### WHAT YOU HAVE TO DO
Decide whether each of these statements agrees with the passage about a visit to a family home in Bali, answering yes or no and quoting exactly the words that settle it: (a) The narrator had been to the Four Seasons Resort Sayan before this trip. (b) The coconut oil is made by the family of the executive chef. (c) Liam had already watched the oil being produced before this visit.

### TEXT PASSAGE

※

Millions of Australians visit Bali every year, but not many of them get the opportunity to visit a family home and see how the locals live.
The Bloke and I recently took ourselves off for a well-deserved break in Bali. As I mentioned in an earlier post, we’ve had a stressful start to the year and decided we needed some TLC. After my too, too brief visit to the Bali Four Seasons Resort Sayan, in Ubud, I couldn’t think of anywhere better to shake off the cares of the last few months and was thrilled to get back there again.
While I had planned quite a bit of lolling about, I’d also been offered a couple of wonderful opportunities by the staff and management of the Four Seasons.
The first of these was an experience available to very few visitors to Bali – a visit to a local family home. In this instance it was to watch the production of the hand-made, organic coconut oil used by Four Seasons executive chef Liam Nealon in the Sayan resort’s kitchens.
The oil is made by the family of sous chef Wayan Ariana, who generously opened his family home to myself, The Bloke and Liam, who hadn’t seen it produced before.

※

### DATASET CONTENT
Relaxed structures: Ti2Pt3S5Se5

In Ti2Pt3S5Se5, every Ti atom was replaced by V, Zr, Sn or Hf. Each began in the structure of Ti2Pt3S5Se5, and the atoms and the lattice relaxed within its symmetry.

Ti2Pt3S5Se5 (P3m1), relaxed in rev-vdW-DF2 (VASP):
{"group": "P3m1", "cell": {"a": 3.597, "c": 26.895}, "sites": [["Pt", "1a", 0, 0, 0.4124], ["Pt", "1a", 0, 0, 0.6019], ["Pt", "1a", 0, 0, 0.7954], ["S", "1b", "1/3", "2/3", 0.0383], ["S", "1b", "1/3", "2/3", 0.8408], ["S", "1c", "2/3", "1/3", 0.556], ["S", "1c", "2/3", "1/3", 0.7503], ["S", "1c", "2/3", "1/3", 0.9384], ["Se", "1b", "1/3", "2/3", 0.2567], ["Se", "1b", "1/3", "2/3", 0.4639], ["Se", "1b", "1/3", "2/3", 0.6533], ["Se", "1c", "2/3", "1/3", 0.1439], ["Se", "1c", "2/3", "1/3", 0.3602], ["Ti", "1a", 0, 0, 0.2], ["Ti", "1a", 0, 0, 0.9885]]}

V2Pt3S5Se5 (P3m1), spin-polarized, relaxed in rev-vdW-DF2 (VASP):
{"group": "P3m1", "cell": {"a": 3.565, "c": 26.633}, "sites": [["Pt", "1a", 0, 0, 0.4061], ["Pt", "1a", 0, 0, 0.6025], ["Pt", "1a", 0, 0, 0.802], ["S", "1b", "1/3", "2/3", 0.0399], ["S", "1b", "1/3", "2/3", 0.8484], ["S", "1c", "2/3", "1/3", 0.5554], ["S", "1c", "2/3", "1/3", 0.7557], ["S", "1c", "2/3", "1/3", 0.9427], ["Se", "1b", "1/3", "2/3", 0.2515], ["Se", "1b", "1/3", "2/3", 0.4592], ["Se", "1b", "1/3", "2/3", 0.6551], ["Se", "1c", "2/3", "1/3", 0.1412], ["Se", "1c", "2/3", "1/3", 0.3528], ["V", "1a", 0, 0, 0.1962], ["V", "1a", 0, 0, 0.9912]]}

Zr2Pt3S5Se5 (P3m1), relaxed in rev-vdW-DF2 (VASP):
{"group": "P3m1", "cell": {"a": 3.683, "c": 26.921}, "sites": [["Pt", "1a", 0, 0, 0.421], ["Pt", "1a", 0, 0, 0.6025], ["Pt", "1a", 0, 0, 0.7856], ["S", "1b", "1/3", "2/3", 0.0372], ["S", "1b", "1/3", "2/3", 0.8294], ["S", "1c", "2/3", "1/3", 0.5581], ["S", "1c", "2/3", "1/3", 0.7423], ["S", "1c", "2/3", "1/3", 0.9293], ["Se", "1b", "1/3", "2/3", 0.2669], ["Se", "1b", "1/3", "2/3", 0.4705], ["Se", "1b", "1/3", "2/3", 0.6518], ["Se", "1c", "2/3", "1/3", 0.1454], ["Se", "1c", "2/3", "1/3", 0.3707], ["Zr", "1a", 0, 0, 0.2058], ["Zr", "1a", 0, 0, 0.9835]]}

Sn2Pt3S5Se5 (P3m1), relaxed in rev-vdW-DF2 (VASP):
{"group": "P3m1", "cell": {"a": 3.715, "c": 26.752}, "sites": [["Pt", "1a", 0, 0, 0.4235], ["Pt", "1a", 0, 0, 0.6036], ["Pt", "1a", 0, 0, 0.7847], ["S", "1b", "1/3", "2/3", 0.0352], ["S", "1b", "1/3", "2/3", 0.8282], ["S", "1c", "2/3", "1/3", 0.5596], ["S", "1c", "2/3", "1/3", 0.7418], ["S", "1c", "2/3", "1/3", 0.9246], ["Se", "1b", "1/3", "2/3", 0.2686], ["Se", "1b", "1/3", "2/3", 0.4726], ["Se", "1b", "1/3", "2/3", 0.6525], ["Se", "1c", "2/3", "1/3", 0.1451], ["Se", "1c", "2/3", "1/3", 0.3734], ["Sn", "1a", 0, 0, 0.2066], ["Sn", "1a", 0, 0, 0.98]]}

Hf2Pt3S5Se5 (P3m1), relaxed in rev-vdW-DF2 (VASP):
{"group": "P3m1", "cell": {"a": 3.67, "c": 27.132}, "sites": [["Hf", "1a", 0, 0, 0.2048], ["Hf", "1a", 0, 0, 0.9838], ["Pt", "1a", 0, 0, 0.421], ["Pt", "1a", 0, 0, 0.6027], ["Pt", "1a", 0, 0, 0.7861], ["S", "1b", "1/3", "2/3", 0.0364], ["S", "1b", "1/3", "2/3", 0.8298], ["S", "1c", "2/3", "1/3", 0.5585], ["S", "1c", "2/3", "1/3", 0.7429], ["S", "1c", "2/3", "1/3", 0.9309], ["Se", "1b", "1/3", "2/3", 0.2644], ["Se", "1b", "1/3", "2/3", 0.4704], ["Se", "1b", "1/3", "2/3", 0.6519], ["Se", "1c", "2/3", "1/3", 0.1456], ["Se", "1c", "2/3", "1/3", 0.3707]]}

Sn2Pt3S5Se5 (P3m1), held on the lattice of Ti2Pt3S5Se5, relaxed in r2SCAN+D3(BJ) (VASP):
{"group": "P3m1", "cell": {"a": 3.575, "c": 27.643}, "sites": [["Pt", "1a", 0, 0, 0.4191], ["Pt", "1a", 0, 0, 0.6033], ["Pt", "1a", 0, 0, 0.7887], ["S", "1b", "1/3", "2/3", 0.0377], ["S", "1b", "1/3", "2/3", 0.8325], ["S", "1c", "2/3", "1/3", 0.559], ["S", "1c", "2/3", "1/3", 0.7453], ["S", "1c", "2/3", "1/3", 0.9302], ["Se", "1b", "1/3", "2/3", 0.2632], ["Se", "1b", "1/3", "2/3", 0.4685], ["Se", "1b", "1/3", "2/3", 0.6524], ["Se", "1c", "2/3", "1/3", 0.1438], ["Se", "1c", "2/3", "1/3", 0.3689], ["Sn", "1a", 0, 0, 0.2034], ["Sn", "1a", 0, 0, 0.984]]}

Sn2Pt3S5Se5 (P3m1), held on the lattice of Ti2Pt3S5Se5, relaxed in rev-vdW-DF2 (VASP):
{"group": "P3m1", "cell": {"a": 3.597, "c": 26.895}, "sites": [["Pt", "1a", 0, 0, 0.4213], ["Pt", "1a", 0, 0, 0.6032], ["Pt", "1a", 0, 0, 0.787], ["S", "1b", "1/3", "2/3", 0.0386], ["S", "1b", "1/3", "2/3", 0.8322], ["S", "1c", "2/3", "1/3", 0.5575], ["S", "1c", "2/3", "1/3", 0.7422], ["S", "1c", "2/3", "1/3", 0.9261], ["Se", "1b", "1/3", "2/3", 0.2673], ["Se", "1b", "1/3", "2/3", 0.4723], ["Se", "1b", "1/3", "2/3", 0.6541], ["Se", "1c", "2/3", "1/3", 0.1422], ["Se", "1c", "2/3", "1/3", 0.3691], ["Sn", "1a", 0, 0, 0.2045], ["Sn", "1a", 0, 0, 0.9824]]}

※

### EXERCISE ANSWER
(a) Yes: "was thrilled to get back there again."
(b) No: "The oil is made by the family of sous chef Wayan Ariana".
(c) No: "Liam, who hadn’t seen it produced before."